A description of the gardens on display in this year’s Garden Walk includes:
Garden one – Wind and the Woolie: This garden was created at a lakeside setting by a retired orthodontist and interior designer. The driveway to the home encircles a central bed of landscape roses, hostas, dwarf-crested iris and black-eyed Susans. The backyard, which overlooks Lake Michigan, is home to a variety of container gardens.
Garden two – Mother Nature Rules: At home in the woods, the owners of these gardens have learned to embrace nature’s role in their garden play. Pachysandra and other ground covers can be found throughout. Even nature’s bloopers, such as a fallen tree, are made use of. The gardens are also home to a koi pond, moss path and a very large Japanese lilac tree.
Garden three – Tres Francais: Based on a raised plinth within wetlands, this residence, featured in Midwest Living and Chicago Home & Garden, is bordered by stacked stones and formal shrubbery. The landscape design is French-inspired with symmetry and order prevailing. Lavender encloses the rear of the property. A large iron urn contains many colorful flowering plants. Other over-scaled ceramic planters accentuate the pool and patio lounge areas, along with arbors and pergolas, with climbing vines. In front, a pear tree espalier stands with its back against the home.
Garden four – Seurat’s Folly: These gardens are accented by a variety of artist ceramic figurines. The artist and her husband, an architect, have built a central enclosed courtyard against the back drop of their colorful contemporary home. Blue stone pavers are interlaced with yellow succulents among a patchwork quilt of small gardens. The owner has created a garden consisting of black mondo grass and thalictrum, and dotted with rose campion, spigelia, lungwort, heuchera and oriental lilies.
Garden five – Remains of the Estate: While the main house of this compound was destroyed in a fire many years ago, the carriage house was among several outbuildings that survived. It was later remodeled and expanded by the current owners. Out front, a stand of trees salutes visitors. Side paths lead to a series of exterior rooms of special interest is the more than 50-year-old grape and trumpet vine hideaway, the kousa dogwoods, tricolor beech tree and European larch. Just north of the property are four acres of dense Norwegian pines and an old Christmas tree farm, now referred to as “Hansel and Gretel Forest.”

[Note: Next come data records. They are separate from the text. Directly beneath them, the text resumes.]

Relaxed structures: Mg2FeCo3

One point defect at a time was put into Mg2FeCo3: Fe vacancy; Co-on-Fe antisite. The perfect cell has 24 atoms. Its lattice was held, and the atoms relaxed.

Mg2FeCo3 (R-3m), spin-polarized, relaxed in r2SCAN:
{"group": "R-3m", "cell": {"a": 4.863, "c": 11.918}, "sites": [["Co", "9d", 0, 0.5, 0.5], ["Fe", "3a", 0, 0, 0], ["Mg", "6c", 0, 0, 0.3767]]}

Mg2FeCo3 (R-3m), spin-polarized, relaxed in r2SCAN+rVV10:
{"group": "R-3m", "cell": {"a": 4.848, "c": 11.885}, "sites": [["Co", "9d", 0, 0.5, 0.5], ["Fe", "3a", 0, 0, 0], ["Mg", "6c", 0, 0, 0.3766]]}

A neutral Fe vacancy in Mg2FeCo3 (R-3m), 24-atom cell, spin-polarized, relaxed in r2SCAN:
{"group": "R-3m", "cell": {"a": 9.726, "c": 11.918}, "sites": [["Co", "18g", 0, 0.2518, 0.5], ["Co", "18h", 0.082, 0.164, 0.1699], ["Fe", "9e", 0, 0.5, 0], ["Mg", "6c", 0, 0, 0.3771], ["Mg", "18h", 0.0032, 0.5016, 0.6231]]}

A neutral Fe vacancy in Mg2FeCo3 (R-3m), 24-atom cell, spin-polarized, relaxed in PBEsol:
{"group": "R-3m", "cell": {"a": 9.611, "c": 11.533}, "sites": [["Co", "18g", 0, 0.2516, 0.5], ["Co", "18h", 0.0814, 0.1628, 0.1684], ["Fe", "9e", 0, 0.5, 0], ["Mg", "6c", 0, 0, 0.3759], ["Mg", "18h", 0.0021, 0.501, 0.6247]]}

A neutral Fe vacancy in Mg2FeCo3 (R-3m), 24-atom cell, spin-polarized, relaxed in r2SCAN+rVV10:
{"group": "R-3m", "cell": {"a": 9.696, "c": 11.885}, "sites": [["Co", "18g", 0, 0.2517, 0.5], ["Co", "18h", 0.082, 0.1639, 0.1695], ["Fe", "9e", 0, 0.5, 0], ["Mg", "6c", 0, 0, 0.377], ["Mg", "18h", 0.0033, 0.5016, 0.6231]]}

A neutral Co-on-Fe antisite in Mg2FeCo3 (R-3m), 24-atom cell, spin-polarized, relaxed in r2SCAN:
{"group": "R-3m", "cell": {"a": 9.726, "c": 11.918}, "sites": [["Co", "3a", 0, 0, 0], ["Co", "18g", 0, 0.2501, 0.5], ["Co", "18h", 0.0836, 0.1672, 0.1664], ["Fe", "9e", 0, 0.5, 0], ["Mg", "6c", 0, 0, 0.3759], ["Mg", "18h", 0.0014, 0.5007, 0.6236]]}

A neutral Co-on-Fe antisite in Mg2FeCo3 (R-3m), 24-atom cell, spin-polarized, relaxed in PBEsol:
{"group": "R-3m", "cell": {"a": 9.611, "c": 11.533}, "sites": [["Co", "3a", 0, 0, 0], ["Co", "18g", 0, 0.2503, 0.5], ["Co", "18h", 0.0835, 0.1669, 0.167], ["Fe", "9e", 0, 0.5, 0], ["Mg", "6c", 0, 0, 0.3748], ["Mg", "18h", 0.0012, 0.5006, 0.6249]]}

A neutral Co-on-Fe antisite in Mg2FeCo3 (R-3m), 24-atom cell, spin-polarized, relaxed in r2SCAN+rVV10:
{"group": "R-3m", "cell": {"a": 9.696, "c": 11.885}, "sites": [["Co", "3a", 0, 0, 0], ["Co", "18g", 0, 0.2501, 0.5], ["Co", "18h", 0.0836, 0.1671, 0.1663], ["Fe", "9e", 0, 0.5, 0], ["Mg", "6c", 0, 0, 0.3758], ["Mg", "18h", 0.0013, 0.5007, 0.6236]]}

Garden six – Treehuggers: In a forested area, an artist and her husband have carved out a harmonious, unified landscape around their home and quaint outbuildings. Rustic pathways carry visitors through the shady gardens that contain ornamental and native perennial plants. An existing natural pond was improved with rock edging, waterfalls, koi and other plantings. The recent loss of a large tree near a white barn opened an area of full sun allowing for new garden endeavors including a pollinator garden and a deer-proof vegetable garden structure. Guests can also visit the ceramic studio building to see the artist at work and into the barn that includes artifacts from the owner’s great-grandfather’s Michigan farm.